3. Westminster Abbey
Westminster Abbey, officially known as the Collegiate Church of St. Peter at Westminster, is the third most popular historic site in England, receiving 1,449,593 visitors in 2009. This large, Gothic-style church serves as the traditional place of coronation and burial site for English and British monarchy. The site of Westminster Abbey has housed a church since around 1080 AD, although the current building was built in 1245 AD. Since 1100, 16 royal weddings have taken place here. Visitors to Westminster Abbey can visit the on-site museum to learn more about the history of this church, stroll through its gardens, and buy souvenirs in the Abbey Shop.
2. St Paul's Cathedral
St. Paul’s Cathedral, located on Ludgate Hill in London, is the second most visited historic site of England.
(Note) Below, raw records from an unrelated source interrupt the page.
formula  case  functional  remark  ΔBE(Al 2p3/2) vs. the substrate peak [eV]  initial-state contribution to the Al 2p3/2 core-level shift relative to the substrate peak [eV]  relaxation contribution to the Al 2p3/2 chemical shift with respect to the substrate peak [eV]
bare alpha-Al2O3 (0001)  surface Al atom (bonded to 3 O and H; 0.3 Å above the adsorbate-free surface's top heavy atom) beside intact adsorbed SiHMe3, coverage = 0.73/nm2  r²SCAN ΔSCF on r²SCAN+rVV10 geometries  its lab check passed, but had no case like this; at best metastable, as a reacted form is lower  -0.14  -0.37  0.23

Calculated properties

1. coherent epitaxial Re layer on clean TaC(100): r2SCAN+rVV10 (remark: this method missed its lab check on wetting) differential formation energy per atom of monolayer 1, unstrained bulk metal reference (wetting if negative) 1.98 eV, layer 2 addition energy per atom, relative to the equilibrium bulk metal -0.54 eV, layer 3 addition energy per atom, relative to the equilibrium bulk metal 0.33 eV, formation energy of the first monolayer per unit area, from the bulk metal and the bare substrate 3.20 J m⁻², −E_ads per atom for the first monolayer, relative to free atoms (positive = bound) 5.98 eV
2. pseudomorphic Hf on bare ZrN(100): DFT-PBEsol (remark: the same calculation in r2SCAN+rVV10 missed its lab check on wetting) differential formation energy per atom of monolayer 1, unstrained bulk metal reference (wetting if negative) 0.27 eV, layer 2 addition energy per atom, relative to the equilibrium bulk metal -0.20 eV, layer 3 addition energy per atom, relative to the equilibrium bulk metal 0.10 eV, formation energy of the first monolayer per unit area, from the bulk metal and the bare substrate 0.41 J m⁻², −E_ads per atom for the first monolayer, relative to free atoms (positive = bound) 6.79 eV
3. pseudomorphic V overlayer on Au(110): r2SCAN+rVV10 (remark: this method missed its lab check on wetting) differential formation energy per atom of monolayer 1, unstrained bulk metal reference (wetting if negative) 0.50 eV, layer 2 addition energy per atom, relative to the equilibrium bulk metal 0.70 eV, layer 3 addition energy per atom, relative to the equilibrium bulk metal -0.20 eV, formation energy of the first monolayer per unit area, from the bulk metal and the bare substrate 0.67 J m⁻², −E_ads per atom for the first monolayer, relative to free atoms (positive = bound) 4.41 eV, energy cost per atom of placing the first monolayer in the second layer, with the substrate's top layer above it -0.43 eV
4. pseudomorphic Rh on Nb(100): RPBE (remark: the same calculation in r2SCAN+rVV10 missed its lab check on wetting) differential formation energy per atom of monolayer 1, unstrained bulk metal reference (wetting if negative) -1.29 eV, layer 2 addition energy per atom, relative to the equilibrium bulk metal 0.60 eV, layer 3 addition energy per atom, relative to the equilibrium bulk metal 0.19 eV, formation energy of the first monolayer per unit area, from the bulk metal and the bare substrate -1.87 J m⁻², −E_ads per atom for the first monolayer, relative to free atoms (positive = bound) 6.28 eV, energy cost per atom of placing the first monolayer in the second layer, with the substrate's top layer above it 0.88 eV
5. pseudomorphic Cu on Ta(110): RPBE (remark: the same calculation in r2SCAN+rVV10 missed its lab check on wetting) differential formation energy per atom of monolayer 1, unstrained bulk metal reference (wetting if negative) -0.28 eV, layer 2 addition energy per atom, relative to the equilibrium bulk metal 0.12 eV, layer 3 addition energy per atom, relative to the equilibrium bulk metal 0.32 eV, formation energy of the first monolayer per unit area, from the bulk metal and the bare substrate -0.57 J m⁻², −E_ads per atom for the first monolayer, relative to free atoms (positive = bound) 3.32 eV, energy cost per atom of placing the first monolayer in the second layer, with the substrate's top layer above it 1.03 eV
6. pseudomorphic Rh overlayer on Re(0001): DFT-PBEsol (remark: the same calculation in r2SCAN+rVV10 missed its lab check on wetting) differential formation energy per atom of monolayer 1, unstrained bulk metal reference (wetting if negative) -0.62 eV, layer 2 addition energy per atom, relative to the equilibrium bulk metal 0.27 eV, layer 3 addition energy per atom, relative to the equilibrium bulk metal -0.01 eV, formation energy of the first monolayer per unit area, from the bulk metal and the bare substrate -1.51 J m⁻², −E_ads per atom for the first monolayer, relative to free atoms (positive = bound) 7.29 eV, energy cost per atom of placing the first monolayer in the second layer, with the substrate's top layer above it 0.56 eV
7. pseudomorphic Nb overlayer on Os(0001): RPBE (remark: the same calculation in r2SCAN+rVV10 missed its lab check on wetting) differential formation energy per atom of monolayer 1, unstrained bulk metal reference (wetting if negative) -0.04 eV, layer 2 addition energy per atom, relative to the equilibrium bulk metal 0.23 eV, layer 3 addition energy per atom, relative to the equilibrium bulk metal 0.33 eV, formation energy of the first monolayer per unit area, from the bulk metal and the bare substrate -0.10 J m⁻², −E_ads per atom for the first monolayer, relative to free atoms (positive = bound) 6.43 eV, energy cost per atom of placing the first monolayer in the second layer, with the substrate's top layer above it 0.12 eV
8. pseudomorphic V overlayer on Ti(0001): RPBE (remark: the same calculation in r2SCAN+rVV10 missed its lab check on wetting; the slab's magnetism may be an artefact; a layer relaxed to another structure in this method) differential formation energy per atom of monolayer 1, unstrained bulk metal reference (wetting if negative) 0.44 eV, layer 2 addition energy per atom, relative to the equilibrium bulk metal 0.06 eV, formation energy of the first monolayer per unit area, from the bulk metal and the bare substrate 0.93 J m⁻², −E_ads per atom for the first monolayer, relative to free atoms (positive = bound) 4.39 eV, energy cost per atom of placing the first monolayer in the second layer, with the substrate's top layer above it -0.07 eV
9. pseudomorphic Al on clean cubic TaN(100): RPBE (remark: the same calculation in r2SCAN+rVV10 missed its lab check on wetting; depends on the slab's thickness, as the crystal is unstable; a layer relaxed to another structure in this method; a soft, vacancy-free slab, unlike the real crystal; the slab's layers can slide, which moves energies by 0.2 eV) differential formation energy per atom of monolayer 1, unstrained bulk metal reference (wetting if negative) 0.24 eV, formation energy of the first monolayer per unit area, from the bulk metal and the bare substrate 0.40 J m⁻², −E_ads per atom for the first monolayer, relative to free atoms (positive = bound) 2.92 eV
10. pseudomorphic Os overlayer on Pt(100): DFT-PBEsol (remark: the same calculation in r2SCAN+rVV10 missed its lab check on wetting) differential formation energy per atom of monolayer 1, unstrained bulk metal reference (wetting if negative) 1.25 eV, layer 2 addition energy per atom, relative to the equilibrium bulk metal -0.26 eV, layer 3 addition energy per atom, relative to the equilibrium bulk metal 0.44 eV, formation energy of the first monolayer per unit area, from the bulk metal and the bare substrate 2.60 J m⁻², −E_ads per atom for the first monolayer, relative to free atoms (positive = bound) 8.21 eV, energy cost per atom of placing the first monolayer in the second layer, with the substrate's top layer above it -1.15 eV
11. coherent epitaxial Mo layer on clean ZrN(100): r2SCAN+rVV10 (remark: this method missed its lab check on wetting) differential formation energy per atom of monolayer 1, unstrained bulk metal reference (wetting if negative) 2.06 eV, layer 2 addition energy per atom, relative to the equilibrium bulk metal -0.88 eV, layer 3 addition energy per atom, relative to the equilibrium bulk metal 0.42 eV, formation energy of the first monolayer per unit area, from the bulk metal and the bare substrate 3.16 J m⁻², −E_ads per atom for the first monolayer, relative to free atoms (positive = bound) 3.92 eV
12. pseudomorphic Ir overlayer on Re(0001): r2SCAN+rVV10 (remark: this method missed its lab check on wetting) differential formation energy per atom of monolayer 1, unstrained bulk metal reference (wetting if negative) -0.60 eV, layer 2 addition energy per atom, relative to the equilibrium bulk metal 0.27 eV, layer 3 addition energy per atom, relative to the equilibrium bulk metal -0.02 eV, formation energy of the first monolayer per unit area, from the bulk metal and the bare substrate -1.47 J m⁻², −E_ads per atom for the first monolayer, relative to free atoms (positive = bound) 8.18 eV, energy cost per atom of placing the first monolayer in the second layer, with the substrate's top layer above it 0.39 eV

First-principles data

TiN (Fm-3m) (in compression along [111], other stresses relaxed) was studied in RPBE, where its compressive true stress σ<sub>true</sub> at 0.8% compressive strain equals 3.25 GPa, its compressive true stress σ<sub>true</sub> at 2% compressive strain equals 8.18 GPa, its compressive true stress σ<sub>true</sub> at 4% compressive strain equals 16.3 GPa, its compressive true stress σ<sub>true</sub> at 6% compressive strain equals 24.4 GPa, its compressive true stress σ<sub>true</sub> at 8% compressive strain equals 32.7 GPa and its compressive true stress σ<sub>true</sub> at 10% compressive strain equals 41.3 GPa.
Within DD-RSH-CAM, interstitial tungsten in tetragonal BaTiO<sub>3</sub> (#99) (remark: the perfect host is probably unstable at 0 K; the guest may have taken a host atom's site; this charge state isn't settled) is found to have a minimum W–O interatomic distance in charge state +6 of 1.78 Å, a minimum W–O interatomic distance in charge state +5 of 1.82 Å and a minimum W–O interatomic distance in charge state +3 of 1.84 Å.
Within DD-PBE0, the fluorine-on-oxygen substitutional defect in amorphous indium-gallium-zinc oxide (In:Ga:Zn molar ratio of 3:2:1) (at an O site originally bonded to Ga at 1.88 Å, Zn at 2.15 Å, In at 2.17 Å, Ga at 2.25 Å) (remark: a learned potential made the glass; not checked against measurements; one site in one model) is found to have a charge-state transition level (1+/1−) under the CBM of -0.05 eV.
O at the Σ5 (001) twist grain boundary in fcc Cu (one solute atom per 0.64 nm²) was studied in r2SCAN meta-GGA (remark: this method missed its lab check), where its energy change on moving the solute from an interstitial site in bulk Cu to the most stable segregation site equals -0.85 eV.
Within PBEsol on r2SCAN geometries, a lithium-for-copper substitution in CuAl<sub>2</sub> (#140) (rich limits set by the pure elements or spontaneous vacancies, ignoring other compounds) (remark: not checked against measurements) is found to have a defect formation energy of dissolved Li, Cu-rich chemical potentials, bulk Li reference of 0.65 eV and a defect formation energy of dissolved Li, Al-rich chemical potentials, bulk Li reference of 0.13 eV.
Interstitial nickel in As<sub>2</sub>Se<sub>3</sub> (#12) was studied in HSE06 hybrid DFT (remark: a lower state may be missing; a further charge may be stable; this method missed its lab check), where its highest stable charge state equals 2 e and its lowest charge state that is stable equals 0.00 e.
Within r2SCAN-D4//PBE0-D3(BJ), the gas-phase reaction Nb(NEt2)5 → Nb(NHEt)(NEt2)4 + C2H4 (remark: not checked against measurements) is found to have a heat of reaction at 298 K (ΔH, negative if exothermic) of 76.0 kJ mol⁻¹.
Within DD-PBE0, interstitial F in a-InGaZnO<sub>4</sub> cooled at a rate of 3 K ps⁻¹ (at a site where it rests at charge -1 as a fluoride ion, with F bonded to Zn at 2.01 Å, In at 2.10 Å, Zn at 2.44 Å, Fermi level at the conduction band minimum, against ½F2) (remark: a learned potential made the glass; not checked against measurements; one site in one model) is found to have a formation energy of the defect in the -1 charge state of -3.59 eV.
Within r2SCAN with a full core hole, an O atom (neighbours Ga at 1.83 Å (which has 4 O), Ga at 1.87 Å (4 O), In at 2.09 Å (5 O)) in amorphous InGaO_x (In/Ga = 1/1) (defect-free, quenched sample 3, 1 eV broadening, energy scale calibrated to ZnO's measured peak) (remark: such values missed their lab check; a learned potential made the glass) is found to have an O K-edge onset energy (σ = 0.25 Mb) of 532.74 eV, a center of gravity of the O K-edge absorption from 528 to 548 eV of 538.63 eV, an O K-edge XAS peak position (1st of 3 peaks) of 535.1 eV, an O K-edge photoabsorption peak location (no. 2 of 3) of 537.2 eV and an O K-edge XAS peak energy E<sub>peak</sub> (3rd of 3) of 546.7 eV.
Within r2SCAN+rVV10, HCl-treated amorphous HfO<sub>2</sub> with 0.8 HCl/nm² adsorbed on a surface that started with 6.7 OH/nm² (1.20 nm² cell) (remark: a rebuilt layer, which a real surface needn't reach; one patch of a glass that a learned potential made) is found to have a highest occupied state of the slab relative to the vacuum level of -6.02 eV and a vacuum-aligned CBM energy of the slab of -1.81 eV.
CH<sub>2</sub>CHC(ads) → CHCHC(ads) + H(ads) on Al-terminated Al<sub>3</sub>Ta(110) was studied in optB88-vdW//rev-vdW-DF2 (remark: not checked against measurements), where its ΔE of reaction with adsorbates at infinite separation equals 0.28 eV.
the gas-phase reaction ZnH(OSiMe3) → Zn + SiMe3(OH) was studied in PBE0-D3(BJ) (remark: not checked against measurements), where its heat of reaction at 298 K (ΔH, negative if exothermic) equals 46.4 kJ mol⁻¹ and its entropy of reaction at 298 K and 1 bar equals 108 J/(mol K).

Simulation summary

r2SCAN+rVV10 predicts that a two-dimensional (2D) nanosheet of tungsten ditelluride (WTe<sub>2</sub>) has an E<sub>vac</sub> − E<sub>F</sub> of 4.53 eV.
PBEsol predicts that the (001) face of orthorhombic AlW<sub>2</sub> (space group Fmmm) (19.6-Å-thick slab) has an E<sub>surf</sub> of 3.90 J m-2.
PET-MAD-S 1.6 (machine-learned potential) gives a neutral aluminum-site vacancy in FeSi-type AlPt (32-atom supercell, Pt-rich conditions) an energy of formation of 0.47 eV.
PBE gives the (100) face of monoclinic N<sub>5</sub>Ti<sub>2</sub>Zr<sub>3</sub> (space group C2/m) (10.6-Å-thick slab) an average nearest-neighbor distance of 2.118 Å, a z<sub>max</sub> − z<sub>min</sub> of the slab's atomic positions of 9.878 Å and a shortest nearest-neighbor distance of 1.934 Å.
PBEsol predicts that tetragonal FeGe<sub>4</sub>Mn (space group I422) (remark: without LO-TO splitting) has an ω<sub>max</sub>(Γ) of 334 cm-1.
PBEsol gives the (110) face of orthorhombic LaOS (space group Cmce) (8.0-Å-thick slab) an electron affinity χ of 1.72 eV.
r2SCAN+D3(BJ) predicts that a two-dimensional (2D) nanosheet of monoclinic MoSe<sub>4</sub>Ta (space group Cm) (1 ML) has an average nearest-neighbor distance of 2.553 Å, a thickness between the outermost atoms of 3.338 Å, a unit-cell parameter a of 3.393 Å and a cell length b of 5.885 Å.
PBEsol gives the (110) face of tetragonal Au<sub>4</sub>V (space group I4/m) (9.0-Å-thick slab) an average DOS within approximately ±0.2 eV of the Fermi level of 0.905 states/eV per atom, a spin polarisation of the electronic states near the Fermi level of 56.73 % and a maximum atom-resolved spin moment of 1.917 μB.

The area surrounding the cathedral has been an important Christian location and church site since at least the 7th century AD. The present-day church is known for its English Baroque architectural style and easily recognized by its large white dome which rises up from the top of the hill, the highest elevation in the city. This cathedral has held funeral services for several important political figures, including: Winston Churchill, Margaret Thatcher, the Duke of Wellington, and Lord Nelson. In 2009, 1,821,321 people visited St. Paul’s Cathedral to take in its sights and history.
1. Tower of London
The Tower of London is by far the most popular historic site in England, having received 2,389,548 visitors in 2009. This castle was founded in 1066 during the Norman Conquest. The White Tower (its most famous feature) was built 12 years later in 1078 by William the Conqueror. The Tower of London was first seen as a symbol of oppression by the local population, who opposed the invaders. Over the years, it has served several functions, including: a royal residence, treasury, armoury, storage area for the Crown Jewels of England, and even a prison from 1100 to 1952. It became popular as a tourist site beginning in the early 1800s and that popularity has continued to grow.